▸ Problem description: Below are some records; quote exactly the lines from the one that contains "O 7.195 0.695 7.196" through the one that contains "Hf 3.867 2.535 5.097", inclusive, and no others.

▸ Record set:
··········
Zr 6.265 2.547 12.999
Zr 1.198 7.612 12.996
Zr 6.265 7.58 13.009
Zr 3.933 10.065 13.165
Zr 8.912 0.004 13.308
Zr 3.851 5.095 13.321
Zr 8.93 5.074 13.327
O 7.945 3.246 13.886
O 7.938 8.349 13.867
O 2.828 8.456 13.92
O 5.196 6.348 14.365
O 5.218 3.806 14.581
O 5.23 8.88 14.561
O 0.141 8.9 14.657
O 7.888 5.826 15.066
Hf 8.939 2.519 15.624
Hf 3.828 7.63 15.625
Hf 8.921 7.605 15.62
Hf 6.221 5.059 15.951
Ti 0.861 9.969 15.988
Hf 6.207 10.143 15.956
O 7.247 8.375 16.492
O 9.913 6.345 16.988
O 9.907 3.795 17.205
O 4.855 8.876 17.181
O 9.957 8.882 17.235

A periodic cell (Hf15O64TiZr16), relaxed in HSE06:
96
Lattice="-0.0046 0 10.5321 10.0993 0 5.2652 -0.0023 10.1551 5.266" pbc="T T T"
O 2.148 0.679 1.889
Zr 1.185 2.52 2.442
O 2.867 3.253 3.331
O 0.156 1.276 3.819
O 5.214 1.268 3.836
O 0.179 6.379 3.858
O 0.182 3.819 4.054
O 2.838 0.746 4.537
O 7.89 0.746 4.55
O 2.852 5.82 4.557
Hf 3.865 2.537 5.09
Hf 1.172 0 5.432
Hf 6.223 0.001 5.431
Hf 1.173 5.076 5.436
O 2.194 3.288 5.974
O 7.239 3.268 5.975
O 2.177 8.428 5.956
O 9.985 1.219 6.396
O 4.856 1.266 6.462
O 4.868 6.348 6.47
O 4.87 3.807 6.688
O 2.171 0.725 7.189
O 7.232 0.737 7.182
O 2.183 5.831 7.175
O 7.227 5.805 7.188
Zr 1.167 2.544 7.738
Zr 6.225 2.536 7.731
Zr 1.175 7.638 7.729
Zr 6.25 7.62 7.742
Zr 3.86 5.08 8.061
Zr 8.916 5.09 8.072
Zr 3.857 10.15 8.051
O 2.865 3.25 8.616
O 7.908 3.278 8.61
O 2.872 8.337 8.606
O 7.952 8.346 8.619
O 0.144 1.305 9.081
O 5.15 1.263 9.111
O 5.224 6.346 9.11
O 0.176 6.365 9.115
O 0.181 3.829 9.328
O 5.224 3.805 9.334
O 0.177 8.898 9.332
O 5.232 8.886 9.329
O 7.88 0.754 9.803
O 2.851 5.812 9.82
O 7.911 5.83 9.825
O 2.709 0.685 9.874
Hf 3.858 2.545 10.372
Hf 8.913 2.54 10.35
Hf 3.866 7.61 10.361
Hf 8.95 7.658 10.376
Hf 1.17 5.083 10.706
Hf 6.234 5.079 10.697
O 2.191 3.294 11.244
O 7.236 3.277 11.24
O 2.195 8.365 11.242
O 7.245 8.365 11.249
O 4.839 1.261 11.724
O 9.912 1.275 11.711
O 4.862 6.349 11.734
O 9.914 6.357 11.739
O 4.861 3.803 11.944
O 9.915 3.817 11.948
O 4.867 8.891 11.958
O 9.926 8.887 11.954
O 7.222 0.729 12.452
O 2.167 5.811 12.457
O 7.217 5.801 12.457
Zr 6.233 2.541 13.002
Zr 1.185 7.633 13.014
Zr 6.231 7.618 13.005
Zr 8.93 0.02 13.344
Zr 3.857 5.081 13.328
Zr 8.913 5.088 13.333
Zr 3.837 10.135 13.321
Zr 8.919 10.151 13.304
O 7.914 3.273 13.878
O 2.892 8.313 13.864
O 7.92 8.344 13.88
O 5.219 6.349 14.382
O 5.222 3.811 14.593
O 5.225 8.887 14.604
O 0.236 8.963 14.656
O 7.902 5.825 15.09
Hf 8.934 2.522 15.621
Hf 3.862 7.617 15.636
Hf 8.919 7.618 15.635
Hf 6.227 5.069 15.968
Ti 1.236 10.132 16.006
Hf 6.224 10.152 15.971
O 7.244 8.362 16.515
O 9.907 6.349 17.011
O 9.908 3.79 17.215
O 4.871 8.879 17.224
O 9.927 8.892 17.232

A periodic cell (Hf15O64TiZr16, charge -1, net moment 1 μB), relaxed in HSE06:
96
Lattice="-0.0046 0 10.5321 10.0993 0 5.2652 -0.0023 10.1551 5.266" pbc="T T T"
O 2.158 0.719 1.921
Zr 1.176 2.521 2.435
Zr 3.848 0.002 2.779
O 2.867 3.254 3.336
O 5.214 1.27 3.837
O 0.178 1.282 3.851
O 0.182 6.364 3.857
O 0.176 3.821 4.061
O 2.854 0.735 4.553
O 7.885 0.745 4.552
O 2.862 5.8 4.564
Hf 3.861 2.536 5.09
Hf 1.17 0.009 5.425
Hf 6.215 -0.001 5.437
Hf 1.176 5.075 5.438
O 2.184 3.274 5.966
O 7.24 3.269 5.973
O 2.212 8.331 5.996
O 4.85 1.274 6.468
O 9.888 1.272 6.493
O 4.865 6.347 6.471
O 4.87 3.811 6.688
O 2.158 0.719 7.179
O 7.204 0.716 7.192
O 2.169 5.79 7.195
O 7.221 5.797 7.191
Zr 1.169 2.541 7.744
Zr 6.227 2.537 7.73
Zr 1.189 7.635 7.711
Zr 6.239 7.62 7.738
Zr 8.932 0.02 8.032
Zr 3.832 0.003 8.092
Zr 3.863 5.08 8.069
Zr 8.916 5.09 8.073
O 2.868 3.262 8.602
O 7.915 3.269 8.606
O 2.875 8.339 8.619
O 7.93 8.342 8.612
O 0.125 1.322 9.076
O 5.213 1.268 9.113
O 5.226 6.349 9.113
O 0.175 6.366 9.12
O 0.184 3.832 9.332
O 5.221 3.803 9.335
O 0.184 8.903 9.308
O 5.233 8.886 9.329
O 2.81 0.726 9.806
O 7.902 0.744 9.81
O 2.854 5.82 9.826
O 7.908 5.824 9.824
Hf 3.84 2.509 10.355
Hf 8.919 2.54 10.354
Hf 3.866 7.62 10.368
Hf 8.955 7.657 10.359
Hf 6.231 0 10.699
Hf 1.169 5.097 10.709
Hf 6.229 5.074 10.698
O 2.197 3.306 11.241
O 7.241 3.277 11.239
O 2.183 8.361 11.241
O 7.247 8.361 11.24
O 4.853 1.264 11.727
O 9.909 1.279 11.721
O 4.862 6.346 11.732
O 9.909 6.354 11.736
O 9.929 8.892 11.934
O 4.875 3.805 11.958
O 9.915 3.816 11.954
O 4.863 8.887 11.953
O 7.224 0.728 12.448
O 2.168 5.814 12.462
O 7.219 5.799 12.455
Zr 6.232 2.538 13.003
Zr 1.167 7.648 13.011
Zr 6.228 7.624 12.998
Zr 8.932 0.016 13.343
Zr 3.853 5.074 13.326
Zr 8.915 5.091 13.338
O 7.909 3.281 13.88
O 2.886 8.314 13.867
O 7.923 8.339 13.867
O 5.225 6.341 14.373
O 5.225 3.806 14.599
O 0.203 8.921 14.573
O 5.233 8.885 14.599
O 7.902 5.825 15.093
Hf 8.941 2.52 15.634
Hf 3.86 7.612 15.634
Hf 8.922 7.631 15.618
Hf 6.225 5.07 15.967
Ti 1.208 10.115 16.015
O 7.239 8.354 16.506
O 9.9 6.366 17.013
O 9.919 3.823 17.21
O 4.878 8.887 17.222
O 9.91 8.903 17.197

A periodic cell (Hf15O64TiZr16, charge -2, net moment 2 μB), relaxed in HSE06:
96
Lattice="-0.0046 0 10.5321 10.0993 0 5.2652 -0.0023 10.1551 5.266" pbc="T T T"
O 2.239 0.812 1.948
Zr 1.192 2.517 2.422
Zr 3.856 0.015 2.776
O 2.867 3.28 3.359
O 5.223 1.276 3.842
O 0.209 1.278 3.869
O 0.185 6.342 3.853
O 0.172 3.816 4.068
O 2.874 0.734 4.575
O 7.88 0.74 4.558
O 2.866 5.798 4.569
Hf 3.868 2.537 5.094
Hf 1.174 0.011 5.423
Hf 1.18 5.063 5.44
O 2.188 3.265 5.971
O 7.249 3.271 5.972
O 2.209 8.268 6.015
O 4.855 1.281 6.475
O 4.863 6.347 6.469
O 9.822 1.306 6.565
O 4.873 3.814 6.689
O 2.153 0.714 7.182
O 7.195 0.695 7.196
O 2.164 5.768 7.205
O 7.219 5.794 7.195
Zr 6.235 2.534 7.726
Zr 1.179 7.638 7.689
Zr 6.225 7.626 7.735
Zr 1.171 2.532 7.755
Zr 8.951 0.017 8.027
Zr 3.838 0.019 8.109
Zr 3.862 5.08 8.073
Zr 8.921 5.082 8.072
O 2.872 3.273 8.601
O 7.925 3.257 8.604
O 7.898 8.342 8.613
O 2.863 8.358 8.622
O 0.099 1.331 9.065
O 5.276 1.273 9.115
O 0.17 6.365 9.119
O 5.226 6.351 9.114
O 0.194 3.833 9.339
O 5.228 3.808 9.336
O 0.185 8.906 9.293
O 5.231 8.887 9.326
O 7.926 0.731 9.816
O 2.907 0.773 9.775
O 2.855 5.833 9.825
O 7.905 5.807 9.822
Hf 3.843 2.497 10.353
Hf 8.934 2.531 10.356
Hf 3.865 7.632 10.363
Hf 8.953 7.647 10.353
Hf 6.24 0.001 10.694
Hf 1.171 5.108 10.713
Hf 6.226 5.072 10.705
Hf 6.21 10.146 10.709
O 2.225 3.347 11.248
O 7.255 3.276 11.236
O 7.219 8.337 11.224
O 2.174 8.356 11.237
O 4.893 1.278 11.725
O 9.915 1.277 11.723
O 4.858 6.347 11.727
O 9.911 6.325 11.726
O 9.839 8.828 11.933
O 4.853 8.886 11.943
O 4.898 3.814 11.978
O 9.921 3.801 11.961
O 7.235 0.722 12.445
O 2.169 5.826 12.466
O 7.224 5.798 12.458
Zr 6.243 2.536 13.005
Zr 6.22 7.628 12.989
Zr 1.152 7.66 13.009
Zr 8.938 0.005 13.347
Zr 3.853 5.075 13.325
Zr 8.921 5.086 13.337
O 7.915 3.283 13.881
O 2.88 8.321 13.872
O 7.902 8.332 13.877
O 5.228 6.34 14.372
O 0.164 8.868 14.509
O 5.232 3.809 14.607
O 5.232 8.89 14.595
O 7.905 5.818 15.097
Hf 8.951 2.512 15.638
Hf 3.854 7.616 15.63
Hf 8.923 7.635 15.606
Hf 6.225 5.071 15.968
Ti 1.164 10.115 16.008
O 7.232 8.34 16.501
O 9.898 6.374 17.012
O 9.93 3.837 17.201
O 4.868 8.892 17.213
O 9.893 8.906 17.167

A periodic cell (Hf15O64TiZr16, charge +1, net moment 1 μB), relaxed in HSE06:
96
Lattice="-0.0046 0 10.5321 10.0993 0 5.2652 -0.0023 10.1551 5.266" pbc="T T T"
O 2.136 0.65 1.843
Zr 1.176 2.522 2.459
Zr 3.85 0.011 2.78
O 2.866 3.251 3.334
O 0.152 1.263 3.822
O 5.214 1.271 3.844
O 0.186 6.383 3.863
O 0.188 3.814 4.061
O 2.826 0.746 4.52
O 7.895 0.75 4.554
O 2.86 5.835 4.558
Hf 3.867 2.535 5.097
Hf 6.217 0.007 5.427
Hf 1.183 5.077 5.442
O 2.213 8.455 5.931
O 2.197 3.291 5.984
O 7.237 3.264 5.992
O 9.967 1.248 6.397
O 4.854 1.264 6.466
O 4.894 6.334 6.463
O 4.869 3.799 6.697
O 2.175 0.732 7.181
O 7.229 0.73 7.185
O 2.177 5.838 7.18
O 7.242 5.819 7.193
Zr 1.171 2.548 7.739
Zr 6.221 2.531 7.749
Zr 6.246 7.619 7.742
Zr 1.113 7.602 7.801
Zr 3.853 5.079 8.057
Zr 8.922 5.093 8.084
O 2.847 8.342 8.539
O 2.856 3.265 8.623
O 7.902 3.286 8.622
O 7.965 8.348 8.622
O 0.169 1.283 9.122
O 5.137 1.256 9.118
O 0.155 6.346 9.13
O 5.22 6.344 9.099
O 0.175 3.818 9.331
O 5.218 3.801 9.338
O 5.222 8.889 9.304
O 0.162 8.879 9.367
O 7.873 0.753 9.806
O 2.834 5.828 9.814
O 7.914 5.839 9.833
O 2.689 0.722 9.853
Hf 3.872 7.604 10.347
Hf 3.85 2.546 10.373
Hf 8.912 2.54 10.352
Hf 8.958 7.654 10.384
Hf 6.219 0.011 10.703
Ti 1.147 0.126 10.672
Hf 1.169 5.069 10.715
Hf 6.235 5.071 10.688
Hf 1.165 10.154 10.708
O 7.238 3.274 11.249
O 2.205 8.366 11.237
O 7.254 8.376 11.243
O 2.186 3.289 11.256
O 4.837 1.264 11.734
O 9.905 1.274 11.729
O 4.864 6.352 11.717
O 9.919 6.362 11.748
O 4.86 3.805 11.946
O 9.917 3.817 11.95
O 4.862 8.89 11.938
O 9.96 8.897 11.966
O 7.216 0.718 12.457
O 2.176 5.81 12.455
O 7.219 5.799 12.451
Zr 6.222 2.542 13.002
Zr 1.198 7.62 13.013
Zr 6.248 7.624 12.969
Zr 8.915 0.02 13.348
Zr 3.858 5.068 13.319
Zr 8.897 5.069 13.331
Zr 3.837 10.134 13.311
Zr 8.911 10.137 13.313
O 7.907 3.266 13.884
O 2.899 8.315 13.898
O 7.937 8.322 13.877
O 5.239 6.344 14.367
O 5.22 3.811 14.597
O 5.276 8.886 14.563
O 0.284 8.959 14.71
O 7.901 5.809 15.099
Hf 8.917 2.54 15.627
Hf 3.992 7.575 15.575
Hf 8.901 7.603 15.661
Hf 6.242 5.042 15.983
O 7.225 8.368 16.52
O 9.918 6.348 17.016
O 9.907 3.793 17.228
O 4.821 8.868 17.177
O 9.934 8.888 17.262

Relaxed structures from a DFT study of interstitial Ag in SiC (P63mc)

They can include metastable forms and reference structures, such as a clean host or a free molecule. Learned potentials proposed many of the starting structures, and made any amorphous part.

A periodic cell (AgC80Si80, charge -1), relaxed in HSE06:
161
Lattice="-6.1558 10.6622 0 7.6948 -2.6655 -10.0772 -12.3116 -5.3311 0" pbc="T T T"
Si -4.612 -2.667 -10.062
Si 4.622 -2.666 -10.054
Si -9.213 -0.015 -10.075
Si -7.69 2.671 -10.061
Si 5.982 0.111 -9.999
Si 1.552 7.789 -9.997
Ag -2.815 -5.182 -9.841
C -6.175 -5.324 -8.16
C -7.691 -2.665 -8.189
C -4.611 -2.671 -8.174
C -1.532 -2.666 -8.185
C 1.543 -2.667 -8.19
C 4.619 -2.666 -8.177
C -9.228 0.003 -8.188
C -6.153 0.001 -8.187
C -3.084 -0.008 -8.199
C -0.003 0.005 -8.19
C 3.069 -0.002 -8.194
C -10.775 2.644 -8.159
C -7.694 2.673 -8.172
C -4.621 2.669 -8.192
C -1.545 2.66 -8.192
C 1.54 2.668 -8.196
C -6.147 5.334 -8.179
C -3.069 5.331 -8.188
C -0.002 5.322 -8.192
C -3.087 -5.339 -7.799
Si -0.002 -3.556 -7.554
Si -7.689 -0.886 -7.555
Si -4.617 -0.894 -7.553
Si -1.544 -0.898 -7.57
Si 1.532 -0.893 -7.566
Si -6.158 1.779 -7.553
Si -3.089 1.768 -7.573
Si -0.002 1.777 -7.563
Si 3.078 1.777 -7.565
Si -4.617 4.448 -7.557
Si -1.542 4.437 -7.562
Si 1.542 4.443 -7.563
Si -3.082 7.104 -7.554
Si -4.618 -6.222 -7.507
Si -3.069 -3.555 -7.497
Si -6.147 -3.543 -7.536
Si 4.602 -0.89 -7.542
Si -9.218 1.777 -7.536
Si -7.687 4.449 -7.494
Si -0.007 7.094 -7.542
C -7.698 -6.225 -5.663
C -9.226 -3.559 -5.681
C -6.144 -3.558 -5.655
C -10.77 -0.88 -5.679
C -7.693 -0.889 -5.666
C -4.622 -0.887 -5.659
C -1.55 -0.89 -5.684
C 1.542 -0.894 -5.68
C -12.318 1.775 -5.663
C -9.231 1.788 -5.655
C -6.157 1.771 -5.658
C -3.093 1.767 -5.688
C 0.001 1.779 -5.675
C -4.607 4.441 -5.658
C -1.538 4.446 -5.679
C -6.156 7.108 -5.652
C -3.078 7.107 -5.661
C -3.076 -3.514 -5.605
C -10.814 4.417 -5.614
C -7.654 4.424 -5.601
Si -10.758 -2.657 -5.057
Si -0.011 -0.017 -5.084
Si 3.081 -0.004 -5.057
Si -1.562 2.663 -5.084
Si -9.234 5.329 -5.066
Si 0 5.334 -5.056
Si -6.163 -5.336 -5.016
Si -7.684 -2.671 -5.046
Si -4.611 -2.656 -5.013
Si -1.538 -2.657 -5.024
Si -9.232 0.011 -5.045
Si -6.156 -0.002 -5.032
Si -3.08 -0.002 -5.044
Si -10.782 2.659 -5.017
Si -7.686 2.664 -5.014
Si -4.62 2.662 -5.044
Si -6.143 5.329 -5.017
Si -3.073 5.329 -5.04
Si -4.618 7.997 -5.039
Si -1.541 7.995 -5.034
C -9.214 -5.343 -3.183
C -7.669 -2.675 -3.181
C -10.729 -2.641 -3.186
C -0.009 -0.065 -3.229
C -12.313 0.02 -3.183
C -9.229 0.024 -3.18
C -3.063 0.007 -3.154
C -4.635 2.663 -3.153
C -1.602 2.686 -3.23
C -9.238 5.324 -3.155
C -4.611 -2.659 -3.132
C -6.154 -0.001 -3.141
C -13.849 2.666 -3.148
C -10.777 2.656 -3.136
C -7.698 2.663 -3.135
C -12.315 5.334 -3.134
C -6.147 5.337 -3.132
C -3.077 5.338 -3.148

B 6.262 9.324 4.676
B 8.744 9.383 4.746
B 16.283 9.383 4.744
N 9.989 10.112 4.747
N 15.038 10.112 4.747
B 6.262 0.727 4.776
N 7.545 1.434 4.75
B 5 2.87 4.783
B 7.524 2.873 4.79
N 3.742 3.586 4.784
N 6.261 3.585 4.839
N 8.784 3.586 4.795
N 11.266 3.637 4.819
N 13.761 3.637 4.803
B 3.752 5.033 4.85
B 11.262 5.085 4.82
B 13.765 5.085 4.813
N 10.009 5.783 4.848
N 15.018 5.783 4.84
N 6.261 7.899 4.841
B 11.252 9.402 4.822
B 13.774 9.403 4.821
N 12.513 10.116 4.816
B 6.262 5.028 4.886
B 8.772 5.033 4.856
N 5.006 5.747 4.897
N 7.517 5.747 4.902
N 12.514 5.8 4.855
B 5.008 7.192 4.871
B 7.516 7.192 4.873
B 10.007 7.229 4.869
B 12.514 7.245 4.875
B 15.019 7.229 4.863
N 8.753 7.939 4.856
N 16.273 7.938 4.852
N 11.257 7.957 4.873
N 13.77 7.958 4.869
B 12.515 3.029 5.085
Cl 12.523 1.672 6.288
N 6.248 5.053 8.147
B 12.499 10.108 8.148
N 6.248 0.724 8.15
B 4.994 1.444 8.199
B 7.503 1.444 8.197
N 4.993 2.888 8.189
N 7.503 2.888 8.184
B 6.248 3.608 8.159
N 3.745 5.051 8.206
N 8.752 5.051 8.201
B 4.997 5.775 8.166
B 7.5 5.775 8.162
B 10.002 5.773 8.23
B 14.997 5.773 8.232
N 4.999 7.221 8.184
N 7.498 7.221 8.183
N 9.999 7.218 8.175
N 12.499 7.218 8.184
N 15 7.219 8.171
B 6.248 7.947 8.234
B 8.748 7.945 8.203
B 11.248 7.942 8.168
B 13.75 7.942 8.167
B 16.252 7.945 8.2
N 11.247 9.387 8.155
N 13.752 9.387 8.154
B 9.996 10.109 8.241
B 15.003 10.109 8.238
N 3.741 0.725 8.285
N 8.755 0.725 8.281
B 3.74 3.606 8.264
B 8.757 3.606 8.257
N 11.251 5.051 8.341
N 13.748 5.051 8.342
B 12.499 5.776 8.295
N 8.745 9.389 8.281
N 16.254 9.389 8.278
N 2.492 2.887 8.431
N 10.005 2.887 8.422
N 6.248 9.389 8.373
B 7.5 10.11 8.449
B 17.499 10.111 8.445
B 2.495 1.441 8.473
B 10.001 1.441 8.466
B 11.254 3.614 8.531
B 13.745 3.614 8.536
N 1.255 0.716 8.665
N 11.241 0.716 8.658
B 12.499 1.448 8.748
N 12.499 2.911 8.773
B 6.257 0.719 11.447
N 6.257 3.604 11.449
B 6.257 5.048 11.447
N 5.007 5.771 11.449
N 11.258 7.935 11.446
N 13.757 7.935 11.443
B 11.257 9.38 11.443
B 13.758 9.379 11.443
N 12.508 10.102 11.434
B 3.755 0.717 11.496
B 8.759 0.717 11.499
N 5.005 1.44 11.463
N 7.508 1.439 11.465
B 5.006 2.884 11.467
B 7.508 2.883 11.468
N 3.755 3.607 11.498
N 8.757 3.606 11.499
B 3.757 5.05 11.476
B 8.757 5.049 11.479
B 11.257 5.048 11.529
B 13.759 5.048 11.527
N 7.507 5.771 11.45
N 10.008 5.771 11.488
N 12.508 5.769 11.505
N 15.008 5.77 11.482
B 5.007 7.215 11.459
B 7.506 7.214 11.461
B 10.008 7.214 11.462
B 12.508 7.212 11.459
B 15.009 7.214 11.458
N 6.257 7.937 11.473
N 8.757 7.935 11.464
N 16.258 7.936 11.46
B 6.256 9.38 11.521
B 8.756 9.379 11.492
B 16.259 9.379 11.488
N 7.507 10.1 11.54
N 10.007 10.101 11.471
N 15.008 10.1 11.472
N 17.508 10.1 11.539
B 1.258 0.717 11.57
··········
▸ Answer to this exercise:
O 7.195 0.695 7.196
O 2.164 5.768 7.205
O 7.219 5.794 7.195
Zr 6.235 2.534 7.726
Zr 1.179 7.638 7.689
Zr 6.225 7.626 7.735
Zr 1.171 2.532 7.755
Zr 8.951 0.017 8.027
Zr 3.838 0.019 8.109
Zr 3.862 5.08 8.073
Zr 8.921 5.082 8.072
O 2.872 3.273 8.601
O 7.925 3.257 8.604
O 7.898 8.342 8.613
O 2.863 8.358 8.622
O 0.099 1.331 9.065
O 5.276 1.273 9.115
O 0.17 6.365 9.119
O 5.226 6.351 9.114
O 0.194 3.833 9.339
O 5.228 3.808 9.336
O 0.185 8.906 9.293
O 5.231 8.887 9.326
O 7.926 0.731 9.816
O 2.907 0.773 9.775
O 2.855 5.833 9.825
O 7.905 5.807 9.822
Hf 3.843 2.497 10.353
Hf 8.934 2.531 10.356
Hf 3.865 7.632 10.363
Hf 8.953 7.647 10.353
Hf 6.24 0.001 10.694
Hf 1.171 5.108 10.713
Hf 6.226 5.072 10.705
Hf 6.21 10.146 10.709
O 2.225 3.347 11.248
O 7.255 3.276 11.236
O 7.219 8.337 11.224
O 2.174 8.356 11.237
O 4.893 1.278 11.725
O 9.915 1.277 11.723
O 4.858 6.347 11.727
O 9.911 6.325 11.726
O 9.839 8.828 11.933
O 4.853 8.886 11.943
O 4.898 3.814 11.978
O 9.921 3.801 11.961
O 7.235 0.722 12.445
O 2.169 5.826 12.466
O 7.224 5.798 12.458
Zr 6.243 2.536 13.005
Zr 6.22 7.628 12.989
Zr 1.152 7.66 13.009
Zr 8.938 0.005 13.347
Zr 3.853 5.075 13.325
Zr 8.921 5.086 13.337
O 7.915 3.283 13.881
O 2.88 8.321 13.872
O 7.902 8.332 13.877
O 5.228 6.34 14.372
O 0.164 8.868 14.509
O 5.232 3.809 14.607
O 5.232 8.89 14.595
O 7.905 5.818 15.097
Hf 8.951 2.512 15.638
Hf 3.854 7.616 15.63
Hf 8.923 7.635 15.606
Hf 6.225 5.071 15.968
Ti 1.164 10.115 16.008
O 7.232 8.34 16.501
O 9.898 6.374 17.012
O 9.93 3.837 17.201
O 4.868 8.892 17.213
O 9.893 8.906 17.167

A periodic cell (Hf15O64TiZr16, charge +1, net moment 1 μB), relaxed in HSE06:
96
Lattice="-0.0046 0 10.5321 10.0993 0 5.2652 -0.0023 10.1551 5.266" pbc="T T T"
O 2.136 0.65 1.843
Zr 1.176 2.522 2.459
Zr 3.85 0.011 2.78
O 2.866 3.251 3.334
O 0.152 1.263 3.822
O 5.214 1.271 3.844
O 0.186 6.383 3.863
O 0.188 3.814 4.061
O 2.826 0.746 4.52
O 7.895 0.75 4.554
O 2.86 5.835 4.558
Hf 3.867 2.535 5.097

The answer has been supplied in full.